§ **WHAT YOU HAVE TO DO**
The expected output is the data below, restated word for word.

§ **SUPPLIED INFORMATION**
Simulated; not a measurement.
{"formula": "La2Pt3Ge", "space_group": "Pmm2", "property": "surface energy and work function", "of": {"face": "(0 0 1)", "terminations": ["Pt, with La at 1.17 Å beneath it as cut", "Pt, with La at 0.98 Å beneath it as cut"]}, "method": {"name": "r²SCAN on a slab", "program": "dft", "known_error": "In our r²SCAN tests, work functions were 0.2 eV too low on average and up to 0.7 (37 faces of 16 crystals), and five elements' mean surface energies within 21% of measurement; compounds' are untested."}, "notes": ["The surface stress is rough: in our test on one face of a metal, it went from 0.8 to 1.9 N/m with the mesh and the thickness.", "The cut breaks 23.1 La–Pt (3.25 to 3.40 Å) and 11.6 Pt–Pt (2.71 Å) bonds per nm², for the two new faces together.", "The slab's two sides differ, so its energy and stress are their means, and any pair of numbers is in the order of the terminations.", "The slab is bare and stoichiometric. A learned potential (PET-OMat) chose its cut and starting positions, from which r²SCAN relaxed it, with its middle held. A reconstruction may have been missed, and no other thickness was tried.", "The values leave out spin–orbit coupling."], "structure": {"cell": {"a": 3.957, "b": 4.375, "c": 7.856}, "sites": [["La", "1a", 0, 0, 0], ["La", "1b", 0, 0.5, 0.477], ["Pt", "1c", 0.5, 0, 0.3286], ["Pt", "1c", 0.5, 0, 0.6704], ["Pt", "1d", 0.5, 0.5, 0.1248], ["Ge", "1d", 0.5, 0.5, 0.8103]], "relaxed_in": "r²SCAN", "starting_structure": "a calculated one from the Alexandria database", "slab": {"atoms": 12, "thickness_A": 15.7, "surface_cell": {"a": 3.96, "b": 4.38, "gamma": 90.0}}}, "values": {"mean_surface_energy_J_per_m2": 1.34, "work_function_eV": [4.11, 3.86], "mean_tensile_surface_stress_averaged_over_directions_N_per_m": 1.5, "outer_atoms_move_out_from_slab_middle_A": [{"Pt": -0.06}, {"Pt": -0.1}]}, "ground_state": {"method": "r²SCAN", "program": "dft", "energy_above_hull_meV_per_atom": 29, "magnetic_order": "none"}, "notes_on_the_results": {"notes": ["Another cut of this face gives 1.36 J/m², as the mean of its two sides."]}, "run_times": {"this_property": ["The learned potential PET-OMat, first guess at the structure, which DFT may not use (6 atoms): 9 s on 4 vCPUs (AMD EPYC).", "The learned potential PET-OMat, screening and relaxations of candidate slabs, 3 runs (at most 112 atoms): from 55 s (1 face) to 2.7 min (12 faces) on 16 vCPUs (Intel Xeon), summing to 5.0 min.", "r²SCAN relaxation in a fixed cell, 2 runs (cell with vacuum): 8 s (30 atoms, 35 k-points, 8 steps) and 13 s (60 atoms, 20 k-points, 7 steps) on one H100 GPU.", "r²SCAN single point, 2 runs (cell with vacuum): 91 s (30 atoms, 70 k-points) and 4.0 min (60 atoms, 35 k-points) on 16 vCPUs (AMD EPYC).", "r²SCAN single point (6 atoms, 1,680 k-points): 2.0 min on 4 vCPUs (Intel Xeon 6975P-C).", "r²SCAN single point (12 atoms, 840 k-points): 6 s on one H100 GPU.", "r²SCAN relaxation in a fixed cell, 3 runs (cell with vacuum): from 22 s (12 atoms, 90 k-points, 4 steps) to 2.9 min (48 atoms, 25 k-points, 8 steps) on 16 vCPUs (AMD EPYC), summing to 3.9 min.", "r²SCAN single point, 5 runs: from 21 s (12 atoms, 735 k-points) to 3.5 min (48 atoms, 49 k-points, cell with vacuum) on 16 vCPUs, summing to 5.6 min.", "Together these used 5.5 vCPU-hours and 27 s of an H100.", "These runs were for 5 cuts of its faces together."]}}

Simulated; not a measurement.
{"formula": "Ba2MnSi2O7", "space_group": "C2/c", "property": "band gap and magnetic moments under pressure", "method": {"name": "r²SCAN+U (U = 1.7 eV on Mn), from cells of slightly less and more volume with the shape and atoms relaxed, at 0 K", "program": "dft", "known_error": "In our tests of r²SCAN on nine mostly stiff crystals without moments, the gap's dE/d ln V was on average 1.0 eV from the measured one and its dE/dP 7 meV per GPa, though a soft crystal's error per GPa can be many times that, and those tests say nothing of a magnet's slopes."}, "notes": ["The remaining notes are on the crystal's structure and ground state.", "In our tests on oxides of divalent Mn or Ni, the gap in r²SCAN with a U was mostly too narrow, by up to 1.8 eV.", "r²SCAN+U can choose the wrong magnetic order, or give one to a crystal that really has none."], "caution": "The crystal's structure or ground state is in some doubt; see the notes after the results.", "structure": {"cell": {"a": 8.539, "b": 10.72, "c": 8.626, "beta": 111.48}, "sites": [["Ba", "8f", 0.2255, 0.0419, 0.4739], ["Mn", "4e", 0, 0.7387, 0.25], ["Si", "8f", 0.113, 0.2848, 0.1398], ["O", "4e", 0, 0.3339, 0.25], ["O", "8f", 0.0269, 0.3558, 0.962], ["O", "8f", 0.1113, 0.1348, 0.1329], ["O", "8f", 0.2026, 0.153, 0.7633]], "relaxed_in": "r²SCAN+U (U = 1.7 eV on Mn)", "starting_structure": "a calculated one from the Open Quantum Materials Database"}, "values": {"gap_slope_with_pressure_meV_per_GPa": 36.4, "gap_slope_with_log_volume_eV": -2.77, "least_direct_gap_slope_with_log_volume_eV": -2.58, "log_moment_slope_with_log_volume": 0.01, "hydrostatic_bulk_modulus_GPa": 76.1}, "ground_state": {"method": "r²SCAN+U", "program": "dft", "energy_above_hull_meV_per_atom": 7, "band_gap_eV": 3.72, "magnetic_order": "antiferromagnetic"}, "notes_on_the_results": {"notes": ["With 2% less and more volume (steps of 0.02 in ln V), and the shape and atoms relaxed, in the same magnetic order, the pressure changes by +1.58 and −1.46 GPa, which is a bulk modulus of 76.1 GPa. Each 1% of volume changes a by 0.32%, b by 0.36% and c by 0.22%, and the angles too.", "The r²SCAN+U gap changes by +55 meV when squeezed and by −55 meV when stretched, so dE/d ln V is −2.77 eV and dE/dP is 36.4 meV per GPa.", "The least direct gap changes by +51 meV when squeezed and by −52 meV when stretched, so its dE/d ln V is −2.58 eV and its dE/dP is 33.9 meV per GPa.", "The integral of the spin density's size, which is 0.42 μB per atom, changes by −0.02% when squeezed and by +0.02% when stretched, so d ln m/d ln V is 0.01.", "The remaining notes are on the crystal's structure and ground state.", "The crystal lies 7 meV per atom above another structure of this formula, one from OQMD in space group P-42_1m."]}, "run_times": {"this_property": ["r²SCAN+U relaxation in a fixed cell, 7 runs (24 atoms, 120 k-points, spin-polarised): from 63 s (2 steps) to 1.8 min (5 steps) on 16 vCPUs (AMD EPYC), summing to 10 min.", "r²SCAN+U single point with band energies, 3 runs (24 atoms, 120 k-points, bands at 58 k-points, spin-polarised): 54 to 58 s each on 16 vCPUs (AMD EPYC), summing to 2.8 min.", "Together these used 3.4 vCPU-hours."]}}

§ **WRITTEN ANSWER**
Simulated; not a measurement.
{"formula": "La2Pt3Ge", "space_group": "Pmm2", "property": "surface energy and work function", "of": {"face": "(0 0 1)", "terminations": ["Pt, with La at 1.17 Å beneath it as cut", "Pt, with La at 0.98 Å beneath it as cut"]}, "method": {"name": "r²SCAN on a slab", "program": "dft", "known_error": "In our r²SCAN tests, work functions were 0.2 eV too low on average and up to 0.7 (37 faces of 16 crystals), and five elements' mean surface energies within 21% of measurement; compounds' are untested."}, "notes": ["The surface stress is rough: in our test on one face of a metal, it went from 0.8 to 1.9 N/m with the mesh and the thickness.", "The cut breaks 23.1 La–Pt (3.25 to 3.40 Å) and 11.6 Pt–Pt (2.71 Å) bonds per nm², for the two new faces together.", "The slab's two sides differ, so its energy and stress are their means, and any pair of numbers is in the order of the terminations.", "The slab is bare and stoichiometric. A learned potential (PET-OMat) chose its cut and starting positions, from which r²SCAN relaxed it, with its middle held. A reconstruction may have been missed, and no other thickness was tried.", "The values leave out spin–orbit coupling."], "structure": {"cell": {"a": 3.957, "b": 4.375, "c": 7.856}, "sites": [["La", "1a", 0, 0, 0], ["La", "1b", 0, 0.5, 0.477], ["Pt", "1c", 0.5, 0, 0.3286], ["Pt", "1c", 0.5, 0, 0.6704], ["Pt", "1d", 0.5, 0.5, 0.1248], ["Ge", "1d", 0.5, 0.5, 0.8103]], "relaxed_in": "r²SCAN", "starting_structure": "a calculated one from the Alexandria database", "slab": {"atoms": 12, "thickness_A": 15.7, "surface_cell": {"a": 3.96, "b": 4.38, "gamma": 90.0}}}, "values": {"mean_surface_energy_J_per_m2": 1.34, "work_function_eV": [4.11, 3.86], "mean_tensile_surface_stress_averaged_over_directions_N_per_m": 1.5, "outer_atoms_move_out_from_slab_middle_A": [{"Pt": -0.06}, {"Pt": -0.1}]}, "ground_state": {"method": "r²SCAN", "program": "dft", "energy_above_hull_meV_per_atom": 29, "magnetic_order": "none"}, "notes_on_the_results": {"notes": ["Another cut of this face gives 1.36 J/m², as the mean of its two sides."]}, "run_times": {"this_property": ["The learned potential PET-OMat, first guess at the structure, which DFT may not use (6 atoms): 9 s on 4 vCPUs (AMD EPYC).", "The learned potential PET-OMat, screening and relaxations of candidate slabs, 3 runs (at most 112 atoms): from 55 s (1 face) to 2.7 min (12 faces) on 16 vCPUs (Intel Xeon), summing to 5.0 min.", "r²SCAN relaxation in a fixed cell, 2 runs (cell with vacuum): 8 s (30 atoms, 35 k-points, 8 steps) and 13 s (60 atoms, 20 k-points, 7 steps) on one H100 GPU.", "r²SCAN single point, 2 runs (cell with vacuum): 91 s (30 atoms, 70 k-points) and 4.0 min (60 atoms, 35 k-points) on 16 vCPUs (AMD EPYC).", "r²SCAN single point (6 atoms, 1,680 k-points): 2.0 min on 4 vCPUs (Intel Xeon 6975P-C).", "r²SCAN single point (12 atoms, 840 k-points): 6 s on one H100 GPU.", "r²SCAN relaxation in a fixed cell, 3 runs (cell with vacuum): from 22 s (12 atoms, 90 k-points, 4 steps) to 2.9 min (48 atoms, 25 k-points, 8 steps) on 16 vCPUs (AMD EPYC), summing to 3.9 min.", "r²SCAN single point, 5 runs: from 21 s (12 atoms, 735 k-points) to 3.5 min (48 atoms, 49 k-points, cell with vacuum) on 16 vCPUs, summing to 5.6 min.", "Together these used 5.5 vCPU-hours and 27 s of an H100.", "These runs were for 5 cuts of its faces together."]}}

Simulated; not a measurement.
{"formula": "Ba2MnSi2O7", "space_group": "C2/c", "property": "band gap and magnetic moments under pressure", "method": {"name": "r²SCAN+U (U = 1.7 eV on Mn), from cells of slightly less and more volume with the shape and atoms relaxed, at 0 K", "program": "dft", "known_error": "In our tests of r²SCAN on nine mostly stiff crystals without moments, the gap's dE/d ln V was on average 1.0 eV from the measured one and its dE/dP 7 meV per GPa, though a soft crystal's error per GPa can be many times that, and those tests say nothing of a magnet's slopes."}, "notes": ["The remaining notes are on the crystal's structure and ground state.", "In our tests on oxides of divalent Mn or Ni, the gap in r²SCAN with a U was mostly too narrow, by up to 1.8 eV.", "r²SCAN+U can choose the wrong magnetic order, or give one to a crystal that really has none."], "caution": "The crystal's structure or ground state is in some doubt; see the notes after the results.", "structure": {"cell": {"a": 8.539, "b": 10.72, "c": 8.626, "beta": 111.48}, "sites": [["Ba", "8f", 0.2255, 0.0419, 0.4739], ["Mn", "4e", 0, 0.7387, 0.25], ["Si", "8f", 0.113, 0.2848, 0.1398], ["O", "4e", 0, 0.3339, 0.25], ["O", "8f", 0.0269, 0.3558, 0.962], ["O", "8f", 0.1113, 0.1348, 0.1329], ["O", "8f", 0.2026, 0.153, 0.7633]], "relaxed_in": "r²SCAN+U (U = 1.7 eV on Mn)", "starting_structure": "a calculated one from the Open Quantum Materials Database"}, "values": {"gap_slope_with_pressure_meV_per_GPa": 36.4, "gap_slope_with_log_volume_eV": -2.77, "least_direct_gap_slope_with_log_volume_eV": -2.58, "log_moment_slope_with_log_volume": 0.01, "hydrostatic_bulk_modulus_GPa": 76.1}, "ground_state": {"method": "r²SCAN+U", "program": "dft", "energy_above_hull_meV_per_atom": 7, "band_gap_eV": 3.72, "magnetic_order": "antiferromagnetic"}, "notes_on_the_results": {"notes": ["With 2% less and more volume (steps of 0.02 in ln V), and the shape and atoms relaxed, in the same magnetic order, the pressure changes by +1.58 and −1.46 GPa, which is a bulk modulus of 76.1 GPa. Each 1% of volume changes a by 0.32%, b by 0.36% and c by 0.22%, and the angles too.", "The r²SCAN+U gap changes by +55 meV when squeezed and by −55 meV when stretched, so dE/d ln V is −2.77 eV and dE/dP is 36.4 meV per GPa.", "The least direct gap changes by +51 meV when squeezed and by −52 meV when stretched, so its dE/d ln V is −2.58 eV and its dE/dP is 33.9 meV per GPa.", "The integral of the spin density's size, which is 0.42 μB per atom, changes by −0.02% when squeezed and by +0.02% when stretched, so d ln m/d ln V is 0.01.", "The remaining notes are on the crystal's structure and ground state.", "The crystal lies 7 meV per atom above another structure of this formula, one from OQMD in space group P-42_1m."]}, "run_times": {"this_property": ["r²SCAN+U relaxation in a fixed cell, 7 runs (24 atoms, 120 k-points, spin-polarised): from 63 s (2 steps) to 1.8 min (5 steps) on 16 vCPUs (AMD EPYC), summing to 10 min.", "r²SCAN+U single point with band energies, 3 runs (24 atoms, 120 k-points, bands at 58 k-points, spin-polarised): 54 to 58 s each on 16 vCPUs (AMD EPYC), summing to 2.8 min.", "Together these used 3.4 vCPU-hours."]}}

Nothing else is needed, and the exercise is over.